**Source document**
"""

Palladium, London

Theatre review: Shrinks, secrets, and all that jazz in A Chorus Line


A lacquer of sentimentality coats this reborn Broadway hit, but it's possible – just – to see why it caused such a stir in the 1970s

The man in charge is a monster. In A Chorus Line – the 1970s New York musical about dancers auditioning for a New York musical – the director, Zach, has dictatorial tendencies. We watch him putting hopefuls through their paces so relentlessly that one of them begs for a rest. Another is injured.

John Partridge's Zach is a pseudo-shrink, too, in the Palladium's production which recreates Michael Bennett's Broadway-hit 1975 staging. Having drilled the dancers till they're spinning in synch, Zach whisks Hoff stage. Thereafter he's a disembodied voice, grilling them from the stalls.

Everyone has to fess up to past humiliations, analyse why they dance, ruminate on imminent unemployment. The main twist is that Zach has himself been hurt, by his ex (Scarlett Strallen), who now needs a job.

A Chorus Line caused a stir when it premiered, and you can still, just about, see why. The set is a black chasm, more modern dance than trad musical. The segmented back wall performs a stunning trick with rotating mirrors, such that the dancers gain doppelgängers, gliding behind them. Glitz is saved for the finale.

"""

**About this exercise**
Answer these questions from the theatre review.
1. In what year did Michael Bennett first stage the Broadway production that the Palladium recreates?
2. Who plays Zach's ex?
3. What does the segmented back wall use to perform its trick?

**Given records**
"""

Computed values

DFT (r2SCAN) run on Na2TlSbSe4 (space group I-42m), on the lattice of Na2TlPSe4 finished: lowest optical phonon at the zone centre (negative if imaginary) = 27.61 cm⁻¹, mean electronic relative permittivity = 6.033, long-wavelength refractive index (mean over directions) = 2.456
vdW-DF2 run on CuC4N2H4Cl2 (space group C2/m), at 6 GPa finished: lowest optical phonon at the zone centre (negative if imaginary) = 112.2 cm⁻¹
DFT (r2SCAN) run on AlB2N3 (space group P63mc), at 4 GPa finished: lowest optical phonon at the zone centre (negative if imaginary) = 128.2 cm⁻¹, mean lattice thermal conductivity at 300 K = 102.9 W/(m K), lattice thermal conductivity across the c axis at 300 K = 120.4 W/(m K), lattice thermal conductivity along the c axis at 300 K = 67.74 W/(m K), mean lattice thermal conductivity at 300 K with a single isotope of each element = 109.3 W/(m K)
DFT (PBEsol) run on ScCoFeGe2 (space group I-4m2), -0.75% biaxial strain in the (001) plane finished: lowest optical phonon at the zone centre (negative if imaginary) = 143.2 cm⁻¹
DFT (r2SCAN) run on In3Al2AsSb4 (space group R3m) finished: lowest optical phonon at the zone centre (negative if imaginary) = 29.11 cm⁻¹
DFT (r2SCAN) run on SnGeSe4 (space group C2), -3% uniaxial strain along [100], other dimensions held finished: lowest optical phonon at the zone centre (negative if imaginary) = 50.63 cm⁻¹
BEEF-vdW run on MgNiCuSn (space group F-43m) finished: lowest optical phonon at the zone centre (negative if imaginary) = 104.2 cm⁻¹
DFT (PBEsol) run on MgIr3 (space group Imm2), -1.5% biaxial strain in the (001) plane finished: lowest optical phonon at the zone centre (negative if imaginary) = 123.6 cm⁻¹
PET-OMAD-S (machine-learned potential) run on RbCdInBr6 (space group P312) finished: lowest optical phonon at the zone centre (negative if imaginary) = 32.61 cm⁻¹
DFT (PBEsol) run on MnPtNi4 (space group Cmmm), +1.5% uniaxial strain along [100] finished: lowest optical phonon at the zone centre (negative if imaginary) = 139.8 cm⁻¹
DFT (PBEsol) run on Sr2CdSb2 (space group Cmc21) finished: lowest optical phonon at the zone centre (negative if imaginary) = 50.98 cm⁻¹
DFT (PBEsol) run on CdSnSiO5 (space group C2/c), -2.4% uniaxial strain along [001] finished: lowest optical phonon at the zone centre (negative if imaginary) = 10.15 cm⁻¹, mean electronic relative permittivity = 3.863, long-wavelength refractive index (mean over directions) = 1.966
hybrid DFT (HSE06) run on In2Al2P3As (space group R3m), +3% biaxial strain in the (0001) plane, other dimensions held finished: lowest optical phonon at the zone centre (negative if imaginary) = 46.81 cm⁻¹
MACE-MPA-0 (machine-learned potential) run on Ca2Pd3In (space group R-3m) finished: lowest optical phonon at the zone centre (negative if imaginary) = 59.17 cm⁻¹
hybrid DFT (HSE06) run on BaLa2O4 (space group Fd-3m) finished: lowest optical phonon at the zone centre (negative if imaginary) = 70.51 cm⁻¹
hybrid DFT (HSE06) run on YPtPdIn (space group F-43m) finished: lowest optical phonon at the zone centre (negative if imaginary) = 63.95 cm⁻¹
DFT (PBEsol) run on quartz-type GeO2 finished: lowest optical phonon at the zone centre (negative if imaginary) = 114.3 cm⁻¹, mean electronic relative permittivity = 3.207, long-wavelength refractive index (mean over directions) = 1.791, birefringence (extraordinary less ordinary index) = 0.034; vs experimental value: refractive index = 1.708 (crystalline, 4-coordinated Ge, at 589 nm, mean over crystal directions if anisotropic), size of the birefringence = 0.04 (hexagonal); GeO2 (P42/mnm): electronic permittivity = 4.1 (in the basal plane)
hybrid DFT (HSE06) run on NbIrCuPt (space group Pmmm) finished: lowest optical phonon at the zone centre (negative if imaginary) = 86.81 cm⁻¹
hybrid DFT (HSE06) run on Ti2WRu (space group Fm-3m) finished: lowest optical phonon at the zone centre (negative if imaginary) = 154.9 cm⁻¹
MACE-MPA-0 (machine-learned potential) run on NaBTiO4 (space group I-4) finished: lowest optical phonon at the zone centre (negative if imaginary) = 115.0 cm⁻¹
DFT (PBEsol) run on Mg2AuIn (space group Fm-3m) finished: lowest optical phonon at the zone centre (negative if imaginary) = 60.04 cm⁻¹
DFT (LDA) run on chalcopyrite CuInSe2 (space group I-42d), +2.4% biaxial strain in the (110) plane finished: lowest optical phonon at the zone centre (negative if imaginary) = 61.42 cm⁻¹
hybrid DFT (HSE06) run on MoPt2 (space group I4/mmm) finished: lowest optical phonon at the zone centre (negative if imaginary) = 48.31 cm⁻¹
DFT (r2SCAN) run on TiV2Ru (space group F-43m), at 3 GPa finished: lowest optical phonon at the zone centre (negative if imaginary) = 224.8 cm⁻¹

"""

**Task answer**
1. 1975
2. Scarlett Strallen
3. Rotating mirrors